Gender socialization in the family
Oakley argues children learn what it means to be feminine and masculine not just from their parents (significant others) but by looking at themselves and their parents in terms of wider social expectations about gender (the ‘generalized other’). Oakley’s (1972) efforts to provide evidence about the importance of nurture were limited because she had to draw largely on psychological literature, given that very little else about the learning of gender was available at the time. She argued, for example, that parents, especially mothers, condition their children’s behaviour by treating girls and boys in accordance with social expectations. Oakley refers to one piece of research that suggests that girls are fussed over more by their mother and implies that the mother’s behaviour will actually make the girls less independent. Cognitivists argue that the conditioning works because the child has already recognized their gender identity by about four years old, and wants to live up to it. Social learning theorists believe that the child learns their gender because they are rewarded for behaving in gender appropriate ways. Oakley does not think it is possible or important to decide in which order the process occurs and she points out that gender identities vary depending on the type of family a child lives in and how their parents treat them. However, she argues that children identify their parents not just as individuals but in terms of the social groups to which their parents belong. Children pick up on the age and gender and status of their parents and compare them to others. They quickly learn how men and women are expected to behave, even if those close to them do not always behave according to those expectations.

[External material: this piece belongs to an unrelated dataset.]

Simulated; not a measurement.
{"formula": "Cr2GeN", "space_group": "R-3m", "property": "orbital make-up of the electronic states", "method": {"name": "r²SCAN, with Löwdin's projections of the states", "program": "our DFT code", "known_error": "In our tests on 61 crystals, our DFT code and VASP agreed within 0.05 eV on a centre and 1 point on a share nine times in ten, but another choice of orbitals often changes a share by 10 to 60% of itself, and typically moves a centre by 0.1 eV, or by 0.3 for an early metal's d and 0.7 for a metal's p."}, "notes": ["Our DFT code projects the states on free atoms' orbitals, made orthogonal by Löwdin's method, and our own script averages over energy, so counts and shares are approximate.", "A shell's centre is the mean energy of the middle 80% of its filled states, over all its element's atoms, and its marks are the means around their 10% and 90% points. Its count includes its share of the bonds, so a formally empty shell has one too.", "What a shell has below the lowest energy that is counted, as in the 2s bands of N, O and F, is left out, so its count can be short.", "Energies are from the Fermi level, and states are counted down to −12 eV, or −17 for Ge 4s. A shell may have gaps between its marks, so its centre is a mean and needn't be a level. Weight in a distant band can pull a mark far out, and the centre too.", "Densities of states are of both spins, and are converged to about 5%, except beside narrow peaks and in dips. Those at the Fermi level are averaged over about 0.1 eV, so beside a steep edge they take in its tail.", "The rest of the states lies in shells that aren't named, such as most elements' outer s, or in no orbital, as between the atoms. Most metals' empty p shells aren't projected on, so their neighbours' counts and shares take in part of that weight.", "The remaining notes are on the crystal's structure and ground state.", "r²SCAN can give a metal moments that are too large, or that the real one lacks, and can choose the wrong order."], "caution": "The crystal's structure or ground state is in some doubt; see the notes after the results.", "values": {"filled_shells": {"Cr 3d": {"electrons_per_atom": 4.8, "centre_eV": -2.58, "lower_mark_eV": -6.1, "upper_mark_eV": -0.6}, "Ge 4s": {"electrons_per_atom": 1.4, "centre_eV": -9.04, "lower_mark_eV": -12.0, "upper_mark_eV": -4.3}, "Ge 4p": {"electrons_per_atom": 2.8, "centre_eV": -3.87, "lower_mark_eV": -8.5, "upper_mark_eV": -1.1}, "N 2p": {"electrons_per_atom": 4.2, "centre_eV": -5.67, "lower_mark_eV": -7.1, "upper_mark_eV": -2.6}}, "states_at_the_fermi_level_per_eV_per_atom": 0.48, "mean_states_per_eV_per_atom_in_ranges_from_the_fermi_level": {"−1.5 to 0 eV": 0.69, "−0.3 to 0 eV": 0.53, "0 to 0.3 eV": 0.41, "0 to 1.5 eV": 0.49}, "shares_at_the_fermi_level_percent": {"Cr 3d": 77, "Ge 4p": 12, "N 2p": 5, "Ge 4s": 2, "the rest": 4}, "states_at_the_fermi_level_per_eV_per_atom_of_its_element": {"Cr 3d": 0.75, "Ge 4s": 0.046, "Ge 4p": 0.22, "N 2p": 0.097}}, "structure": {"cell": {"a": 2.949, "c": 19.031}, "sites": [["Cr", "6c", 0, 0, 0.2259], ["Ge", "3a", 0, 0, 0], ["N", "3b", 0, 0, 0.5]], "relaxed_in": "r²SCAN", "starting_structure": "a calculated one from the Alexandria database"}, "ground_state": {"method": "r²SCAN", "program": "our DFT code", "energy_above_hull_meV_per_atom": 89, "magnetic_order": "antiferromagnetic"}, "notes_on_the_results": {"notes": ["Within 1.5 eV of the Fermi level the density of states, per eV and atom and averaged over about 0.1 eV, is highest (0.89) at −1.05 eV. It stays above half of that from −2.18 to +0.08 eV, which reaches beyond those 1.5 eV. Within 1.5 eV of the Fermi level it is lowest (0.35) at +1.05 eV.", "The remaining notes are on the crystal's structure and ground state.", "In its magnetic order, a distortion strains the crystal by up to 2.3% and shifts atoms by up to 0.02 Å, which is averaged out in the structure that is given."]}, "run_times": {"this_property": ["Our DFT code, r²SCAN single point with density of states (16 atoms, 252 k-points, 1,694-point k-mesh for the density of states, spin-polarised): 2.1 min on 16 vCPUs (AMD EPYC)."]}}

From a more current sociological viewpoint, this story of gender acquisition perhaps relies too heavily on the influence of parents in early childhood. Also, although it indicates that children learn about gender partly by comparing their parents to others, a lot of emphasis is put on the parents’ role in transmitting gender to their offspring. Liz Stanley and Sue Wise (1983) have commented that the focus of many socialization theories is not just on families, or even parents, but on the role of mothers. The assumption is that mothers are responsible for teaching children social expectations about gendered behaviour, which children supposedly passively internalize. Yet gender expectations are extremely varied and often contradictory. Socialization models do not usually appreciate complexity and variation and assume that people are determined by a clear set of social norms. One possible implication is that if families raised children differently gender inequalities would disappear. The generation of parents influenced by feminism who tried to bring up their children in gender neutral ways, soon discovered that not giving your boys guns was not enough. Parents and their children do not live in a bubble and children are always exposed to a wider circle of people and expectations within their social world. Children have grandparents and other extended family, they spend time with friends, at nursery, kindergarten or school, and they watch television and videos. It may be that parents have most influence, but they are far from the only source from which children will get ideas about gender appropriate behaviour. In focusing on parental, and especially motherly, influence there is also an assumption that parents have clear ideas, and agree with each other, on how girls and boys should behave. It is also assumed that they consistently reward ‘appropriate’ behaviour and the messages will be clear to children. Children may sometimes get contradictory messages about how to behave, and although the overall gender pattern is likely to be fairly clear, girls and boys do not just passively accommodate to a fixed feminine or masculine template but play around with the possibilities to different degrees. So if Grandpa is telling a child that girls do not play rugby, but her older cousin is in a women’s rugby team and often throws rugby balls with her, that girl will have to interpret these different ideas about gender and choose a path through and around them.